Hands Off My Booster Club
It’s hard to think of a better example of federal overreach in the area of Title IX than the regulation of athletic booster clubs. Over the past few years, we’ve seen plenty of examples of parents being forced to leap through legal hoops to satisfy the folks in Washington. Just this morning, I read a story from Pennsylvania that made my head hurt:
In its first draft, the proposed policy raised ire from various booster club members who said policy mandates – such as annual audits of club finances by a certified public accountant – would be too costly for the fundraising clubs to bear.
To satisfy Title IX requirements, the school board and the clubs that support extracurricular events and athletics, the board asked Athletic Director Fred Barletta to meet with representatives of every district-associated booster club to craft a mutually acceptable policy.
That document, however, did not meet board desires or Title IX requirements because it lacked financial disclosures and a provision to provide the board with club bylaws and membership, Yenkevich said.
At the conclusion of Thursday’s board meeting, Yenkevich moved to approve the original version of the policy, amended to replace the professional audit with an annual financial disclosure.

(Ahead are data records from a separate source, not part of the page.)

Relaxed surfaces of CuS (R-3m)

Miller indices refer to the conventional cell with roughly a = 3.7 Å, c = 67.8 Å. A slab's termination, or an adsorbate's site, needn't be the most stable one. Unless it was free, the lattice is the bulk crystal's, which may come from another functional.

A (0001) slab (8 Cu and 8 S atoms), relaxed in r2SCAN:
16
Lattice="3.7545 0 0 -1.8772 3.2515 0 0 0 33.9656" pbc="T T F"
Cu 0 0 7.166
S 0 2.168 7.384
S 0 2.168 9.568
Cu 1.877 1.084 10.325
S 1.877 1.084 12.543
Cu 0 0 13.146
S 0 0 15.471
Cu 0 2.168 16.085
Cu 0 0 17.88
S 0 2.168 18.494
Cu 0 2.168 20.819
S 1.877 1.084 21.423
Cu 1.877 1.084 23.64
S 0 0 24.397
S 0 0 26.582
Cu 0 2.168 26.8

A (0001) slab (8 Cu and 8 S atoms), relaxed in r2SCAN:
16
Lattice="3.7545 0 0 -1.8772 3.2515 0 0 0 34.7442" pbc="T T F"
Cu 0 0 7.518
S 0 2.168 7.494
Cu 0 2.168 9.83
S 1.877 1.084 10.596
Cu 1.877 1.084 12.801
S 0 0 13.559
S 0 0 15.741
Cu 0 2.168 16.086
Cu 0 2.168 18.658
S 1.877 1.084 19.003
S 1.877 1.084 21.185
Cu 0 0 21.944
S 0 0 24.148
Cu 0 2.168 24.915
Cu 1.877 1.084 27.226
S 0 2.168 27.251

Relaxed structures: Ba2LaNbO6

Films of Ba2LaNbO6 with (010) faces were cut to different thicknesses. Each has the bulk's composition, and bare surfaces. The in-plane lattice was held at the bulk's, and all atoms relaxed.

Ba2LaNbO6 (C2/m), relaxed in PBE (Quantum ESPRESSO):
{"group": "C2/m", "cell": {"a": 10.595, "b": 6.136, "c": 6.203, "beta": 125.07}, "sites": [["Ba", "4i", 0.2477, 0, 0.2399], ["La", "2c", 0, 0, 0.5], ["Nb", "2b", 0, 0.5, 0], ["O", "4i", 0.2265, 0.5, 0.2983], ["O", "8j", 0.0398, 0.2686, 0.8143]]}

The (010) surface of Ba2LaNbO6 (C2/m), 6.1 Å film, relaxed in PBE (Quantum ESPRESSO):
20
Lattice="8.6723 -0.0057 0 -0.0786 6.2024 0 0 0 18.9085" pbc="T T F"
O 0.146 1.52 6.958
O 8.448 4.676 6.958
La 4.336 -0.003 7.715
Nb 0 0 7.988
Ba 6.735 3.036 8.124
Ba 1.859 3.161 8.124
O 6.648 0.254 8.184
O 1.946 5.943 8.184
O 4.147 1.681 9.093
O 4.447 4.516 9.093
O 0.15 1.417 9.815
O 8.444 4.779 9.815
O 6.321 2.838 10.725
O 2.272 3.358 10.725
Ba 6.234 0.057 10.784
Ba 2.359 6.14 10.784
Nb 4.297 3.098 10.921
La -0.039 3.101 11.193
O 4.151 1.578 11.95
O 4.443 4.619 11.95

The (010) surface of Ba2LaNbO6 (C2/m), 9.2 Å film, relaxed in PBE (Quantum ESPRESSO):
30
Lattice="8.6723 -0.0057 0 -0.0786 6.2024 0 0 0 21.9773" pbc="T T F"
O 0.166 1.53 6.661
O 8.427 4.667 6.661
Nb 0 0 7.705
Ba 6.849 3.038 7.917
Ba 1.745 3.159 7.917
O 6.624 0.315 7.976
O 1.97 5.882 7.976
La 4.336 -0.003 8.118
O 0.197 1.433 9.373
O 8.396 4.764 9.373
O 3.979 1.709 9.518
O 4.615 4.488 9.518
Ba 1.923 0.038 10.989
O 6.225 2.67 10.989
La -0.039 3.101 10.989
Nb 4.297 3.098 10.989
O 2.369 3.527 10.989
Ba 6.671 6.159 10.989
O 3.979 1.709 12.459
O 4.615 4.488 12.459
O 0.197 1.433 12.605
O 8.396 4.764 12.605
La 4.336 -0.003 13.859
O 6.624 0.315 14.002
O 1.97 5.882 14.002
Ba 6.849 3.038 14.06
Ba 1.745 3.159 14.06
Nb 0 0 14.272
O 0.166 1.53 15.316
O 8.427 4.667 15.316

The (010) surface of Ba2LaNbO6 (C2/m), 12.3 Å film, relaxed in PBE (Quantum ESPRESSO):
40
Lattice="8.6723 -0.0057 0 -0.0786 6.2024 0 0 0 25.0462" pbc="T T F"
O 0.171 1.518 6.769
O 8.422 4.679 6.769
Nb 0 0 7.803
La 4.336 -0.003 7.853
O 6.642 0.293 8.081
Ba 6.813 3.035 8.056
Ba 1.781 3.161 8.056
O 1.952 5.904 8.081
O 4.044 1.711 9.231
O 4.549 4.485 9.231
O 0.175 1.439 9.554
O 8.418 4.758 9.554
Ba 2.082 0.031 10.776
O 6.261 2.712 10.778
O 2.332 3.485 10.778
Ba 6.512 6.165 10.776
Nb 4.297 3.098 10.856
La -0.039 3.101 11.176
O 3.99 1.665 12.128
O 4.603 4.531 12.128
O 0.306 1.433 12.919
O 8.287 4.764 12.919
La 4.336 -0.003 13.87
Nb 0 0 14.19
O 6.708 0.381 14.268
Ba 2.215 3.067 14.27
Ba 6.378 3.13 14.27
O 1.886 5.816 14.268
O 4.122 1.66 15.492
O 4.472 4.537 15.492
O 0.252 1.387 15.815
O 8.341 4.81 15.815
Ba 6.156 0.057 16.99
O 6.327 2.8 16.965
O 2.266 3.397 16.965
Ba 2.438 6.139 16.99
La -0.039 3.101 17.194
Nb 4.297 3.098 17.243
O 4.126 1.581 18.278
O 4.468 4.616 18.278
Relaxed structures: CsKTeSe

In CsKTeSe, a fraction x of the Te atoms was replaced by S. Every composition used one cell of 12 atoms with 3 of these sites, and the atoms and the lattice relaxed.

CsKTeSe (P3m1), relaxed in r2SCAN (VASP):
{"group": "P3m1", "cell": {"a": 5.571, "c": 6.673}, "sites": [["Cs", "1a", 0, 0, 0.9984], ["K", "1b", "1/3", "2/3", 0.5396], ["Se", "1c", "2/3", "1/3", 0.7172], ["Te", "1c", "2/3", "1/3", 0.3269]]}

CsKTeSe (P3m1), relaxed in LDA (VASP):
{"group": "P3m1", "cell": {"a": 5.451, "c": 6.171}, "sites": [["Cs", "1a", 0, 0, 0.0068], ["K", "1b", "1/3", "2/3", 0.4579], ["Se", "1c", "2/3", "1/3", 0.2662], ["Te", "1c", "2/3", "1/3", 0.6871]]}

Cs3K3Te2SSe3 (R3), relaxed in PBEsol (GPAW):
{"group": "R3", "cell": {"a": 9.376, "c": 19.056}, "sites": [["Cs", "9b", 0.0034, 0.3136, 0.3369], ["K", "9b", 0.0007, 0.6787, 0.5098], ["S", "3a", 0, 0, 0.454], ["Se", "3a", 0, 0, 0.2322], ["Se", "3a", 0, 0, 0.5741], ["Se", "3a", 0, 0, 0.9108], ["Te", "3a", 0, 0, 0.0966], ["Te", "3a", 0, 0, 0.7743]]}

Cs3K3Te2SSe3 (R3), relaxed in LDA (VASP):
{"group": "R3", "cell": {"a": 9.209, "c": 18.697}, "sites": [["Cs", "9b", 0.0045, 0.3113, 0.6702], ["K", "9b", 0.0006, 0.678, 0.8436], ["S", "3a", 0, 0, 0.7872], ["Se", "3a", 0, 0, 0.2456], ["Se", "3a", 0, 0, 0.565], ["Se", "3a", 0, 0, 0.9092], ["Te", "3a", 0, 0, 0.1065], ["Te", "3a", 0, 0, 0.4271]]}

Cs3K3Te2SSe3 (R3), relaxed in HSE06 (VASP):
{"group": "R3", "cell": {"a": 9.502, "c": 19.905}, "sites": [["Cs", "9b", 0.0012, 0.3162, 0.3369], ["K", "9b", 0.0012, 0.6798, 0.5093], ["S", "3a", 0, 0, 0.4552], ["Se", "3a", 0, 0, 0.2331], ["Se", "3a", 0, 0, 0.5694], ["Se", "3a", 0, 0, 0.9059], ["Te", "3a", 0, 0, 0.1037], ["Te", "3a", 0, 0, 0.7759]]}

Cs3K3TeS2Se3 (R3), relaxed in PBEsol (GPAW):
{"group": "R3", "cell": {"a": 9.188, "c": 18.882}, "sites": [["Cs", "9b", 0.0252, 0.3338, 0.6745], ["K", "9b", 0.0125, 0.6758, 0.8399], ["S", "3a", 0, 0, 0.1201], ["S", "3a", 0, 0, 0.7791], ["Se", "3a", 0, 0, 0.2417], ["Se", "3a", 0, 0, 0.5676], ["Se", "3a", 0, 0, 0.8995], ["Te", "3a", 0, 0, 0.4307]]}

CsKSSe (P3m1), relaxed in r2SCAN (VASP):
{"group": "P3m1", "cell": {"a": 5.27, "c": 6.348}, "sites": [["Cs", "1a", 0, 0, 0.9666], ["K", "1b", "1/3", "2/3", 0.492], ["S", "1c", "2/3", "1/3", 0.659], ["Se", "1c", "2/3", "1/3", 0.3004]]}

CsKSSe (P3m1), relaxed in PBEsol (GPAW):
{"group": "P3m1", "cell": {"a": 5.211, "c": 6.173}, "sites": [["Cs", "1a", 0, 0, 0.0336], ["K", "1b", "1/3", "2/3", 0.5079], ["S", "1c", "2/3", "1/3", 0.3357], ["Se", "1c", "2/3", "1/3", 0.7047]]}

Relaxed structures: CdGeAs2

The Ge and Cd atoms of CdGeAs2 were arranged in different patterns on the sites that they share. All patterns used one cell of 16 atoms with 8 of these sites, and the atoms and the lattice relaxed.

CdGeAs2 (Fdd2), relaxed in PBEsol (VASP):
{"group": "Fdd2", "cell": {"a": 8.418, "b": 8.419, "c": 11.318}, "sites": [["As", "16b", 0.0128, 0.2372, 0.375], ["Cd", "8a", 0, 0, 0.75], ["Ge", "8a", 0, 0, 0.25]]}

CdGeAs2 (Pmm2), relaxed in PBEsol (VASP):
{"group": "Pmm2", "cell": {"a": 4.066, "b": 4.079, "c": 6.084}, "sites": [["As", "1b", 0, 0.5, 0.7653], ["As", "1c", 0.5, 0, 0.2354], ["Cd", "1d", 0.5, 0.5, 0.4994], ["Ge", "1a", 0, 0, 0.9999]]}

CdGeAs2 (Aem2), relaxed in PBEsol (VASP):
{"group": "Aem2", "cell": {"a": 8.371, "b": 8.352, "c": 11.551}, "sites": [["As", "4c", 0.0223, 0.25, 0.8619], ["As", "4c", 0.4972, 0.25, 0.8846], ["As", "8d", 0.2579, 0.0131, 0.6256], ["Cd", "4a", 0, 0, 0.4924], ["Cd", "4c", 0.2464, 0.25, 0.2492], ["Ge", "4b", 0.5, 0, 0.0097], ["Ge", "4c", 0.2637, 0.25, 0.7509]]}
Relaxed structures: BaSrRu2O6

Biaxial strain was applied to BaSrRu2O6 in the (001) plane. Positive strain is tensile. The atoms and the rest of the lattice relaxed, so that the only stress is the imposed one.

BaSrRu2O6 (P4/mmm), -1.5% biaxial strain in the (001) plane, spin-polarized, relaxed in PBE (VASP):
{"group": "P4/mmm", "cell": {"a": 3.95, "c": 8.086}, "sites": [["Ba", "1c", 0.5, 0.5, 0], ["O", "1a", 0, 0, 0], ["O", "1b", 0, 0, 0.5], ["O", "4i", 0, 0.5, 0.2599], ["Ru", "2g", 0, 0, 0.2531], ["Sr", "1d", 0.5, 0.5, 0.5]]}

BaSrRu2O6 (P4/mmm), -3% biaxial strain in the (001) plane, spin-polarized, relaxed in PBE (VASP):
{"group": "P4/mmm", "cell": {"a": 3.89, "c": 8.246}, "sites": [["Ba", "1c", 0.5, 0.5, 0], ["O", "1a", 0, 0, 0], ["O", "1b", 0, 0, 0.5], ["O", "4i", 0, 0.5, 0.2589], ["Ru", "2g", 0, 0, 0.2532], ["Sr", "1d", 0.5, 0.5, 0.5]]}

BaSrRu2O6 (P4/mmm), -4.5% biaxial strain in the (001) plane, spin-polarized, relaxed in PBE (VASP):
{"group": "P4/mmm", "cell": {"a": 3.83, "c": 8.468}, "sites": [["Ba", "1c", 0.5, 0.5, 0], ["O", "1a", 0, 0, 0], ["O", "1b", 0, 0, 0.5], ["O", "4i", 0, 0.5, 0.2581], ["Ru", "2g", 0, 0, 0.2533], ["Sr", "1d", 0.5, 0.5, 0.5]]}

BaSrRu2O6 (P4/mmm), -4.5% biaxial strain in the (001) plane, other dimensions held, spin-polarized, relaxed in PBE (VASP):
{"group": "P4/mmm", "cell": {"a": 3.83, "c": 8.012}, "sites": [["Ba", "1c", 0.5, 0.5, 0], ["O", "1a", 0, 0, 0], ["O", "1b", 0, 0, 0.5], ["O", "4i", 0, 0.5, 0.2595], ["Ru", "2g", 0, 0, 0.2527], ["Sr", "1d", 0.5, 0.5, 0.5]]}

The policy would also require club members to be familiar with applicable state laws and to provide the district with information on club bylaws, officers and planned fundraisers.
This is just the sort of nonsense that ought to be stopped right now. Say you’re a parent who just wants to help raise money for your kid’s athletic team. Now, instead of spending your time raising money through bake sales and such, you have to worry about hiring accountants and drawing up bylaws for your organization. While garbage like this might make sense in Washington, it doesn’t make a heck of a lot of sense once you get out into the real world.